Dark Matter Filament Finally Found 190
An anonymous reader writes "Everyone is talking about the recent Higgs boson announcement by the scientists at CERN, but another significant scientific discovery was revealed this week as well. In a study published online in the journal Nature on Wednesday, scientists show that they have successfully found the first dark matter filament."
Re:How do they know it's dark matter? (Score:5, Interesting)
Non-luminous normal matter absorbs light (and so becomes luminous normal matter evenutally, at least at some frequency).
BTW, the confirmation for dark matter vs other theories for galaxy rotation came from the WMAP [wikipedia.org] data. IIRC, about 80% of the early matter of the universe was shown to be somehting that interacted gravitationally, but did not interact with light (or electrons). The actual % of dark matter measured matched the amount predicted by the dark matter hypothesis for galaxy rotation rates, which is a pretty convincing confirmation IMO.
Bigger than the Higgs (Score:5, Interesting)
I'd call this bigger than the Higgs.
Re:Except we'd still see evidence (Score:4, Interesting)
It seems to me that conclusions based on lensing effects are making a rather large assumption about the homogeneity of both interstellar and intergalactic space. The interstellar medium especially is supposed to be composed of so many atoms per cubic meter, and the assumption is those atoms are almost exclusively hydrogen and are evenly distributed
That may be an unwarranted assumption.
We've been staring at the sky for a long time now, but only recently have we been doing very large sky surveys, and only very recently have we had the processing power available to do something useful with wide swaths of that data at once. Seems to me there might be some Ph.D's to be had in using data from things like the Sloan Sky Survey to try to validate assumptions about the interstellar medium in greater detail. There may be thin filaments (on interstellar scales) of finely distributed matter that are denser than the overall medium. Or less dense. Or clumps. Nebulas are typically very diffuse. Might it be possible for there to be nebula-like formations that are even more diffuse? So diffuse that they appear largely transparent to most frequencies? So diffuse that their only affect on light is lensing?

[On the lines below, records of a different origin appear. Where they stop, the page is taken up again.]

Si(111), with one H on each top Si atom, F atom (bonded to Si of the surface; accepting an H bond from F) of reacted XeF2 (split into Xe (with no bond to the surface), F (on Si) and HF (with H from the slab, with no bond to the surface)), coverage 0.87 per nm²
functional: r2SCAN ΔSCF on r2SCAN+rVV10 geometries
remark: not checked against measurements; other products may be lower
core-level F 1s binding-energy shift (relative to F bonded to Xe in gaseous XeF2): -0.63 eV
initial-state part of the F 1s shift (relative to F bonded to Xe in gaseous XeF2): 0.67 eV
final-state (screening) part of the F 1s shift (relative to F bonded to Xe in gaseous XeF2): -1.30 eV

neon–silver neutral-atom pair in isolation, lowest state found, E(AB) − E(A) − E(B)
functional: scalar-relativistic MP2
remark: not checked against measurements
interaction energy (1.1 Å apart): 51.00 eV
interaction energy (1.2 Å apart): 32.43 eV
interaction energy (1.3 Å apart): 20.59 eV
interaction energy (1.4 Å apart): 13.15 eV
interaction energy (1.5 Å apart): 8.484 eV
interaction energy (1.6 Å apart): 5.546 eV

substitutional Y on the Hf site at the 90° head-to-tail (011) domain wall of orthorhombic Pca2_1 HfO$_{2}$, twin variants related by abc → acb, charge state -1, defect coordinates (0, 0, 0) referred to the paraelectric parent cell, one defect in 74 Å² of wall, wall moves by O displacements within the original cation tetrahedra
functional: PBEsol on r2SCAN+rVV10 geometries
remark: not checked against measurements
barrier for the same area of wall without the defect: 0.079 eV

HO$_{2}$⁻-induced Si–O scission in Si(OH)$_{3}$-OSiH$_{3}$ (a cluster mimicking SiO$_{2}$) in aqueous medium via a pathway that preserves the reagent's O–O bond, 3 additional explicit H₂O, etchant at 1 mol L⁻¹, associative reaction path
functional: ωB97M-V/SMD//B3LYP-D4
remark: this method missed its lab check
Gibbs energy of the reactant complex relative to the separated reactants (25 °C): -18.3 kJ/mol
Gibbs energy of the first transition state relative to the separated reactants (Si-O forms, 25 °C): 18.1 kJ/mol
Gibbs energy of the intermediate relative to the separated reactants (adduct, 25 °C): 3.8 kJ/mol
Gibbs energy of the second transition state relative to the separated reactants (Si-O breaks, 25 °C): 47.8 kJ/mol
Gibbs energy of the product complex relative to the separated reactants (25 °C): 5.8 kJ/mol

formation of the NH$_{3}$⁺/SnCl$_{4}$⁻ ion pair in electron collisions with free SnCl$_{4}$(NH$_{3}$) molecules
functional: B2GP-PLYP-D3(BJ)//ωB97X-D3(BJ)
remark: not checked against measurements
thermochemical threshold energy at 0 K: 8.20 eV

Gd,Ce-codoped polar orthorhombic (Pca2_1) Hf$_{0.5}$Zr$_{0.5}$O$_{2}$ with Gd on 6.25% and Ce on 3.12% of the cation sites and compensating vacancies on 1.56% of the O sites, no applied stress, one SQS realization with cell contents Zr$_{15}$Hf$_{14}$Gd$_{2}$CeO$_{63}$
functional: LDA
remark: not checked against measurements
Hill bulk modulus: 224 GPa
Hill shear modulus: 101 GPa

gallium nitride (GaN), $\mathrm{Al_{Ga}}$-$\mathrm{Vac_{Ga}}$ pair, charge -2, spin 1/2, about C1 symmetry, nucleus: Ga with 4 N at 1.92 to 1.97 Å, 1.92 Å from the atom with the most spin
functional: HSE06
quadrupole coupling eQVzz/h of ⁶⁹Ga: 14.2 MHz
field-gradient asymmetry η: 0.25
net spin on the atom (in its Voronoi cell): -0.005 electrons
net s spin on the atom (in its PAW sphere): -0.006 electrons
net p spin on the atom (in its PAW sphere): -0.011 electrons
net d spin on the atom (in its PAW sphere): 0.009 electrons

strontium-doped Hf$_{0.5}$Zr$_{0.5}$O$_{2}$ in the polar Pca2_1 phase, Sr on 3.12% of cation sites with compensating V_O on 1.56% of O sites, no applied stress, one quasirandom Zr$_{16}$Hf$_{15}$SrO$_{63}$ supercell, single-domain homogeneous reversal, Pbcm-mediated, O crossing from one side of the cation planes to the other
functional: HSE06 on r2SCAN+rVV10 geometries
remark: not checked against measurements
switching barrier: 174.7 meV per formula unit

amorphous Si3N4 with 4.3 NH2 and 4.3 NH per nm², Ti atom (bonded to 4 N, and to N of the surface) of intact adsorbed Ti(NMe2)4, coverage 0.86 per nm²
functional: HSE06 ΔSCF on r2SCAN+rVV10 geometries
remark: not checked against measurements; one small patch, and a learned potential made the glass; the surface is metastable, as it has a lower form; partly dissociated, with a bond stretched by over 18%; a bond of the surface opens; less sure, as electrons probably drifted into a level that the hole pulls down; less sure for a transition metal in a compound
core-level Ti 2p3/2 binding-energy shift (relative to Ti bonded to 4 N in gaseous Ti(NMe2)4): -0.18 eV

oxygen at a Σ5 coincidence-site-lattice symmetric tilt boundary in fcc Cu, (210) plane and [001] tilt axis, interstitial dopant, areal concentration 3.5×10¹⁸ m⁻²
functional: r2SCAN
shortest O-Cu distance: 1.95 Å
Bader charge of the O solute: -1.11 e
expansion normal to the boundary, relative to the clean one: 0.17 Å

In-Ga-Zn oxide (amorphous, 2:1:1 metal atomic ratio), O atom (bonded to 1 In, 1 Ga and 1 Zn at 1.78 to 2.06 Å), quenched structure 5, no defects
functional: r2SCAN
remark: such values missed their lab check; a learned potential made the glass
quadrupole coupling C_Q of ¹⁷O: 5.56 MHz
field-gradient asymmetry η: 0.68

atomic fluorine adsorbed on molybdenum (110) with fluorine preadsorbed at 10.7 atoms/nm², 1.12 nm² surface supercell
functional: RPBE//rev-vdW-DF2
remark: the same calculation in rev-vdW-DF2 missed its lab check on clean surfaces; the layer rearranges into a higher form than its reference, and a lower one may exist; the layer has a lower arrangement that the search missed
adsorption energy (negative if bound): -4.41 eV
change in adsorption energy from the clean surface (positive if weaker): 0.20 eV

{"formula": "Sr2RhAl2", "sg": "R-3m, no. 166", "xc": "DFT-r2SCAN", "principal component of the electric field gradient at the aluminum site [×10²¹ V/m²]": 3.93, "Al quadrupolar asymmetry parameter η_Q": 0.00, "absolute value of the nuclear quadrupole coupling constant of aluminum [MHz]": 13.9, "highest pure quadrupole resonance frequency of aluminum [MHz]": 4.18}
{"formula": "Rb2LiInBr6", "sg": "Fm-3m", "xc": "r2SCAN+rVV10", "principal component of the electric field gradient at the rubidium site [×10²¹ V/m²]": 0.00, "principal component of the electric field gradient at the lithium site [×10²¹ V/m²]": 0.00, "principal component of the electric field gradient at the indium site [×10²¹ V/m²]": 0.00, "principal component of the electric field gradient at the bromine site [×10²¹ V/m²]": 26.5, "Br quadrupolar asymmetry parameter η_Q": 0.00, "absolute value of the nuclear quadrupole coupling constant of bromine [MHz]": 198}
{"formula": "YRuP", "sg": "P-62m, no. 189", "xc": "DFT-r2SCAN", "principal component of the electric field gradient at the yttrium site [×10²¹ V/m²]": 1.73, "Y quadrupolar asymmetry parameter η_Q": 0.41, "principal component of the electric field gradient at the ruthenium site [×10²¹ V/m²]": 0.56, "Ru quadrupolar asymmetry parameter η_Q": 0.56, "absolute value of the nuclear quadrupole coupling constant of ruthenium [MHz]": 6.23, "highest pure quadrupole resonance frequency of ruthenium [MHz]": 1.77}
{"formula": "PuMo2Si2C", "sg": "P4/mmm", "xc": "DFT-r2SCAN", "principal component of the electric field gradient at the carbon site [×10²¹ V/m²]": 2.79, "C quadrupolar asymmetry parameter η_Q": 0.00}
{"formula": "Li2La3Pb4", "sg": "C2/m, no. 12", "xc": "DFT-r2SCAN", "principal component of the electric field gradient at the lithium site [×10²¹ V/m²]": 0.05, "Li quadrupolar asymmetry parameter η_Q": 0.23, "absolute value of the nuclear quadrupole coupling constant of lithium [MHz]": 0.051, "highest pure quadrupole resonance frequency of lithium [MHz]": 0.026}
{"formula": "BaSnO3", "sg": "Pnma, no. 62", "xc": "DFT-r2SCAN", "principal component of the electric field gradient at the barium site [×10²¹ V/m²]": -7.10, "Ba quadrupolar asymmetry parameter η_Q": 0.92, "absolute value of the nuclear quadrupole coupling constant of barium [MHz]": 40.5, "highest pure quadrupole resonance frequency of barium [MHz]": 23.0, "principal component of the electric field gradient at the tin site [×10²¹ V/m²]": -21.9, "Sn quadrupolar asymmetry parameter η_Q": 0.56}
{"formula": "TlMnInI4", "sg": "P21/m, no. 11", "xc": "r2SCAN+U+rVV10", "principal component of the electric field gradient at the thallium site [×10²¹ V/m²]": 8.18, "Tl quadrupolar asymmetry parameter η_Q": 0.47, "principal component of the electric field gradient at the manganese site [×10²¹ V/m²]": 1.42, "Mn quadrupolar asymmetry parameter η_Q": 0.24, "absolute value of the nuclear quadrupole coupling constant of manganese [MHz]": 11.4, "highest pure quadrupole resonance frequency of manganese [MHz]": 3.37}
{"formula": "TlGeI3", "sg": "Pnma, no. 62", "xc": "r2SCAN+rVV10", "principal component of the electric field gradient at the thallium site [×10²¹ V/m²]": -2.59, "Tl quadrupolar asymmetry parameter η_Q": 0.52, "principal component of the electric field gradient at the germanium site [×10²¹ V/m²]": -2.24, "Ge quadrupolar asymmetry parameter η_Q": 0.17, "absolute value of the nuclear quadrupole coupling constant of germanium [MHz]": 10.6, "highest pure quadrupole resonance frequency of germanium [MHz]": 1.76}
{"formula": "Ca6ZnIn5", "sg": "Cmmm, no. 65", "xc": "DFT-r2SCAN", "principal component of the electric field gradient at the zinc site [×10²¹ V/m²]": 0.71, "Zn quadrupolar asymmetry parameter η_Q": 0.12, "absolute value of the nuclear quadrupole coupling constant of zinc [MHz]": 2.10, "highest pure quadrupole resonance frequency of zinc [MHz]": 0.627}
{"formula": "SrSn2P2", "sg": "P-3m1", "xc": "r2SCAN+rVV10", "principal component of the electric field gradient at the strontium site [×10²¹ V/m²]": -0.98, "Sr quadrupolar asymmetry parameter η_Q": 0.00, "absolute value of the nuclear quadrupole coupling constant of strontium [MHz]": 7.23, "highest pure quadrupole resonance frequency of strontium [MHz]": 1.20, "principal component of the electric field gradient at the tin site [×10²¹ V/m²]": -10.0, "Sn quadrupolar asymmetry parameter η_Q": 0.00}
{"formula": "C24H34O2S2", "sg": "P-1, no. 2", "xc": "r2SCAN+rVV10", "principal component of the electric field gradient at the oxygen site [×10²¹ V/m²]": -17.2, "O quadrupolar asymmetry parameter η_Q": 0.17, "absolute value of the nuclear quadrupole coupling constant of oxygen [MHz]": 10.7, "highest pure quadrupole resonance frequency of oxygen [MHz]": 3.18, "principal component of the electric field gradient at the sulfur site [×10²¹ V/m²]": 15.8, "S quadrupolar asymmetry parameter η_Q": 0.53}
{"formula": "ordered Hf0.5Zr1.5Rh", "sg": "P4mm, no. 99", "xc": "DFT-r2SCAN", "principal component of the electric field gradient at the hafnium site [×10²¹ V/m²]": 8.25, "Hf quadrupolar asymmetry parameter η_Q": 0.00, "absolute value of the nuclear quadrupole coupling constant of hafnium [MHz]": 672, "highest pure quadrupole resonance frequency of hafnium [MHz]": 144}
{"formula": "HfTiPd2Cu2In2", "sg": "P-4m2, no. 115", "xc": "DFT-r2SCAN", "principal component of the electric field gradient at the hafnium site [×10²¹ V/m²]": -1.18, "Hf quadrupolar asymmetry parameter η_Q": 0.00, "absolute value of the nuclear quadrupole coupling constant of hafnium [MHz]": 95.8, "highest pure quadrupole resonance frequency of hafnium [MHz]": 20.5, "principal component of the electric field gradient at the titanium site [×10²¹ V/m²]": 0.53, "Ti quadrupolar asymmetry parameter η_Q": 0.00}
{"formula": "CaP2S6", "sg": "C2/c", "xc": "DFT-r2SCAN", "principal component of the electric field gradient at the calcium site [×10²¹ V/m²]": 1.93, "Ca quadrupolar asymmetry parameter η_Q": 0.40, "absolute value of the nuclear quadrupole coupling constant of calcium [MHz]": 1.91, "highest pure quadrupole resonance frequency of calcium [MHz]": 0.402, "principal component of the electric field gradient at the phosphorus site [×10²¹ V/m²]": -3.97, "P quadrupolar asymmetry parameter η_Q": 0.65}
{"formula": "SrAu8Bi3", "sg": "R3m, no. 160", "xc": "DFT-r2SCAN", "principal component of the electric field gradient at the strontium site [×10²¹ V/m²]": -0.41, "Sr quadrupolar asymmetry parameter η_Q": 0.00, "absolute value of the nuclear quadrupole coupling constant of strontium [MHz]": 3.00, "highest pure quadrupole resonance frequency of strontium [MHz]": 0.500}
{"formula": "Rb2CaHg2Se4", "sg": "C2/m", "xc": "r2SCAN+rVV10", "principal component of the electric field gradient at the rubidium site [×10²¹ V/m²]": -0.98, "Rb quadrupolar asymmetry parameter η_Q": 0.37, "absolute value of the nuclear quadrupole coupling constant of rubidium [MHz]": 3.15, "highest pure quadrupole resonance frequency of rubidium [MHz]": 1.61, "principal component of the electric field gradient at the calcium site [×10²¹ V/m²]": 3.24, "Ca quadrupolar asymmetry parameter η_Q": 0.17}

I remember astronomers locating nebulas that were previously invisible because they don't emit visible light, but do emit in other parts of the spectrum. The explanation was they are older, cooler formations. But they don't just vanish as they continue to age. That gas is still around, getting ever cooler and more diffuse. Considering how much nova and supernova debris we've already identified in the galaxy, it doesn't seem too big of a leap to consider the long term (as in gigayears) ramifications of nova debris on the general interstellar medium.

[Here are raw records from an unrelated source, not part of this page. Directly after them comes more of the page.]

Calculated properties

According to PBE+D3, ordered Sn0.25Si0.75O2 (space group C2) (remark: doubtful) has a directionally averaged hole effective mass (harmonic mean) of 4.229 mₑ.
According to PBEsol, ordered Cd0.25Mg0.75S (space group P3m1) has a directionally averaged hole effective mass (harmonic mean) of 0.595 mₑ.
At the optB86b-vdW level, Hf3 S4 Se2 (space group P3m1) shows a directionally averaged hole effective mass (harmonic mean) of 0.307 mₑ and a total energy with respect to the P-3m1 configuration with 33% unlike-atom pairs of -0.065 meV per atom.
According to PBE+D3(BJ), Nb2 O5 (space group P2_1/m) (+2.4% [100] uniaxial strain, lateral dimensions fixed) (remark: doubtful) has a directionally averaged hole effective mass (harmonic mean) of 2.339 mₑ.
According to LDA, Zn3Ga2O6 (space group R3m) has a directionally averaged hole effective mass (harmonic mean) of 0.844 mₑ.
At the LAK level, ordered ZnS0.8Te0.2 (space group I-4m2) (+1.5% (001) biaxial strain) shows a directionally averaged hole effective mass (harmonic mean) of 0.502 mₑ.
According to TPSS, ordered Ge0.25Si0.75O2 (space group Cmmm) (+1.6% (001) biaxial strain) has a directionally averaged hole effective mass (harmonic mean) of 1.318 mₑ, an E_strain of 5.760 meV per atom and a mean in-plane normal stress in the tension-positive convention of 6.953 GPa.
According to LDA, O1 Zn1 (-2% [1-100] uniaxial strain) has a directionally averaged hole effective mass (harmonic mean) of 0.453 mₑ, an E_strain of 1.673 meV per atom and a uniaxial tensile stress (negative in compression) of -2.346 GPa. When unstrained O1 Zn1 (wurtzite, P63mc) is measured, the hole mass is 0.59 m_e.
At the PBEsol level, Ga1 N6 Sc2 Y3 (space group Cm) shows a directionally averaged hole effective mass (harmonic mean) of 0.406 mₑ.
According to LDA, Li2 O3 S1 (space group Cc) (remark: doubtful) has a directionally averaged hole effective mass (harmonic mean) of 2.024 mₑ.
At the optB88-vdW level, Al5P4As (space group Imm2) shows a directionally averaged hole effective mass (harmonic mean) of 0.460 mₑ.
According to PBEsol, α-cristobalite SiO2 has a directionally averaged hole effective mass (harmonic mean) of 1.787 mₑ.
At the LDA level, LiPSe2 (space group Cc) shows a directionally averaged hole effective mass (harmonic mean) of 0.582 mₑ.
According to PBEsol, ordered Zr0.25Ti0.75O2 (space group C222) (ε_biax = +2.4% in the (100) plane, all other strains zero) (remark: doubtful) has a directionally averaged hole effective mass (harmonic mean) of 2.898 mₑ.
At the PBEsol level, Ge2 O8 Si1 Sn1 (space group Immm) shows a directionally averaged hole effective mass (harmonic mean) of 1.330 mₑ.
At the GLLB-SC level, a 2D form of Bi1 Sb1 Sn1 Te4 (ε_biax = +1.5% in plane) shows a directionally averaged hole effective mass (harmonic mean) of 0.764 mₑ.
At the PBEsol level, H1 Na1 O4 Si1 Zn1 (space group P2_12_12_1) (ε_biax = +2.25% in the (100) plane, all other strains zero) (remark: doubtful) shows a directionally averaged hole effective mass (harmonic mean) of 3.156 mₑ.
At the PBE level, O3 Sc2 (space group Pbcn) (using the Y2O3 cell parameters) shows a directionally averaged hole effective mass (harmonic mean) of 1.531 mₑ.
According to PBEsol, Li2TaNbO6 (space group R-3) has a directionally averaged hole effective mass (harmonic mean) of 1.838 mₑ.
According to r2SCAN, ordered Sn0.75Ge0.25O2 (space group C2/m) (+3% (001) biaxial strain) has a directionally averaged hole effective mass (harmonic mean) of 1.737 mₑ.
At the LDA level, B5 Ga1 N3 P3 (space group P-6m2) (at 2 GPa) shows a directionally averaged hole effective mass (harmonic mean) of 0.186 mₑ.
According to WC, YInAl2N4 (space group Cm) (remark: doubtful) has a directionally averaged hole effective mass (harmonic mean) of 0.673 mₑ.
At the PBE level, In2 N5 Sc2 Y1 (space group Amm2) (remark: doubtful) shows a directionally averaged hole effective mass (harmonic mean) of 0.330 mₑ.
According to LDA+U, a 2D form of Br6 Mg1 Sn1 has a directionally averaged hole effective mass (harmonic mean) of 0.939 mₑ.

Re:well that article sucks (Score:4, Interesting)
Yes, I get a kick out of how that article, as well as the one on space.com linked to above, are both written under the assumption that we know "dark matter" exists... but we know no such thing. It is still a matter of much controversy (no pun intended).
We have various theories to account for the observations. Among them the most popular of the string theories, which support the existence of dark matter. But on the other hand, there have been a number of recent findings that call "string theory" itself into strong question. Perhaps even rendering it invalid.

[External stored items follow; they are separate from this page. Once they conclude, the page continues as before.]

## Li₂HgGeO₄ (space group I4̄2m, No. 121)
r²SCAN shifted to the HSE06 gap results
n(0): 1.93
ion-clamped dielectric constant: 3.74
refractive index at 589 nm: 2.00
birefringence in the long-wavelength limit: 0.043
birefringence at 589 nm: 0.046
direct optical absorption onset E_onset at 1 μm⁻¹: 3.12 eV

## rubidium lithium bromide (RbLi₂Br₃) (space group Immm, No. 71)
r²SCAN+rVV10 shifted to the HSE06 gap results
n(0): 1.71
ion-clamped dielectric constant: 2.93
refractive index at 589 nm: 1.74
birefringence in the long-wavelength limit: 0.016
birefringence at 589 nm: 0.019
Abbe number Vd: 39

## barium dysprosium indium sulfide (Ba₃DyInS₆) (space group R3̄c, No. 167)
r²SCAN+rVV10 shifted to the HSE06 gap results
n(0): 2.33
ion-clamped dielectric constant: 5.41
refractive index at 589 nm: 2.44
birefringence in the long-wavelength limit: 0.084
birefringence at 589 nm: 0.111
Abbe number Vd: 15

## KNaLiBr3 (space group P21/m)
r²SCAN+rVV10 shifted to the HSE06 gap results
n(0): 1.65
ion-clamped dielectric constant: 2.72
refractive index at 589 nm: 1.67
birefringence in the long-wavelength limit: 0.005
birefringence at 589 nm: 0.005
Abbe number Vd: 38

## Rb₂O₂H₂SeCl₄ (space group Cmc2₁, No. 36)
r²SCAN shifted to the HSE06 gap results
n(0): 1.86
ion-clamped dielectric constant: 3.46
refractive index at 589 nm: 1.94
birefringence in the long-wavelength limit: 0.267
birefringence at 589 nm: 0.336
Abbe number Vd: 14

## C₂₈H₂₆N₄O₁₀S₂ (space group P1̄, No. 2)
r²SCAN+rVV10 shifted to the HSE06 gap results
n(0): 1.92
ion-clamped dielectric constant: 3.67
refractive index at 589 nm: 2.12
birefringence in the long-wavelength limit: 0.668
birefringence at 589 nm: 1.080
direct optical absorption onset E_onset at 1 μm⁻¹: 2.63 eV

## MgCrAs₂O₇ (space group P2₁/c, No. 14)
r²SCAN+U shifted to the HSE06 gap results
n(0): 1.77
ion-clamped dielectric constant: 3.13
refractive index at 589 nm: 1.80
birefringence in the long-wavelength limit: 0.052
birefringence at 589 nm: 0.050
Abbe number Vd: 34

## Ba₂NdCu₂NbO₈ (space group P4/mmm, No. 123)
r²SCAN shifted to the HSE06 gap results
n(0): 2.31
ion-clamped dielectric constant: 5.35
refractive index at 589 nm: 2.52
birefringence in the long-wavelength limit: 0.290
birefringence at 589 nm: 0.472
direct optical absorption onset E_onset at 1 μm⁻¹: 2.80 eV

## K₂SrI₂Cl₂ (space group I4/mmm, No. 139)
r²SCAN shifted to the HSE06 gap + spin-orbit coupling results
n(0): 1.69
ion-clamped dielectric constant: 2.87
refractive index at 589 nm: 1.73
birefringence in the long-wavelength limit: 0.033
birefringence at 589 nm: 0.037
Abbe number Vd: 28

## potassium cadmium molybdenum fluoride (KCd₂MoF₈) (space group P2/m, No. 10)
r²SCAN+U shifted to the HSE06 gap results
n(0): 1.55
ion-clamped dielectric constant: 2.42
refractive index at 589 nm: 1.57
birefringence in the long-wavelength limit: 0.036
birefringence at 589 nm: 0.038
Abbe number Vd: 47

## ordered CdTe₀.₈S₀.₂ (space group R3m, No. 160)
r²SCAN+rVV10 shifted to the HSE06 gap results
n(0): 2.64
ion-clamped dielectric constant: 6.97
refractive index at 589 nm: 2.84
birefringence in the long-wavelength limit: 0.030
birefringence at 589 nm: 0.006
direct optical absorption onset E_onset at 1 μm⁻¹: 1.22 eV

## thallium lanthanum iodide (TlLaI) (space group R3̄m, No. 166)
r²SCAN shifted to the HSE06 gap + spin-orbit coupling results
n(0): 3.55
ion-clamped dielectric constant: 12.6
refractive index at 589 nm: 3.54
birefringence in the long-wavelength limit: 0.439
birefringence at 589 nm: 0.276
direct optical absorption onset E_onset at 1 μm⁻¹: 0.99 eV

## rubidium sodium cerium oxide (Rb₂Na₂CeO₄) (space group C2/m, No. 12)
r²SCAN shifted to the HSE06 gap results
n(0): 1.79
ion-clamped dielectric constant: 3.21
refractive index at 589 nm: 1.85
birefringence in the long-wavelength limit: 0.125
birefringence at 589 nm: 0.146
Abbe number Vd: 19

## KTl2PaBr8 (space group P2/m)
r²SCAN+rVV10 shifted to the HSE06 gap results
n(0): 1.91
ion-clamped dielectric constant: 3.66
refractive index at 589 nm: 2.05
birefringence in the long-wavelength limit: 0.090
birefringence at 589 nm: 0.123
direct optical absorption onset E_onset at 1 μm⁻¹: 2.35 eV

## Rb2Bi(ClO4)5 (space group P-1)
r²SCAN shifted to the HSE06 gap + spin-orbit coupling results
n(0): 1.64
ion-clamped dielectric constant: 2.70
refractive index at 589 nm: 1.66
birefringence in the long-wavelength limit: 0.031
birefringence at 589 nm: 0.033
Abbe number Vd: 45

## potassium lutetium oxide (KLuO₂) (space group R3̄m, No. 166)
r²SCAN shifted to the HSE06 gap results
n(0): 1.83
ion-clamped dielectric constant: 3.35
refractive index at 589 nm: 1.86
birefringence in the long-wavelength limit: 0.065
birefringence at 589 nm: 0.070
Abbe number Vd: 44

Much hinges upon whether the true God particle, the gravitron, really exists. If it does, it would shake up the standard model. If it doesn't, it would shake up the standard model.
Safest right now is to sometimes believe in it, and treat its existence as as unfalsifiable as God, while having a drink at the multi-dimension (including string theory) bar.
In short, we are a tad short on understanding how mass and gravity really interact, and the implications. Which dark matter hinges on - both whether and what.
Re:This is actually far more important (Score:4, Interesting)
Un-doing 7 well-deserved mod points to post this, so pay attention. Higgs was not a given. A particle in the same range without the ability to generate the Higgs field was also a possibility.
Correct me if I'm wrong, but I think a pairing between a Z and W boson was also considered a candidate.
And also if assuming the Higgs' boson, the question was whether it was in the 120-130 GeV or in the ~182 GeV range - the energy difference could have significant impacts on the standard model, especially in higher order Higgs (when it interacts with itself), but also in how rare the sub-particle would be, and in predicting where to find the last couple of missing particles (not counting the elusive Gravitron).
All in all, the LHC discovery, although predicted, is a great discovery that will give physicists data they sorely needed.
Dark matter? Not so much. We know there are unobservable gravitational effects, but we can't currently say what they are even if we can point to a place where they are. Nailing the Higgs' boson may, in the future, help with this, but not yet.
Re:Here's a better article... (Score:4, Interesting)
Looking at "six sigma" is stupid. If you are talking about the management fad, it assumes the data follows a normal distribution. Generally, frequentist statistics is misleading. It's not wrong, but it is very commonly used improperly. For example, if you hear that a null hypothesis that the mean of a distribution is less than zero, H0:mu H0 is true, and that the data follow the assumed distribution, 99% of the sample means you get would be less than 0.
This article actually uses Bayesian statistics (samples the posterior PDF using MCMC), rather than frequentist.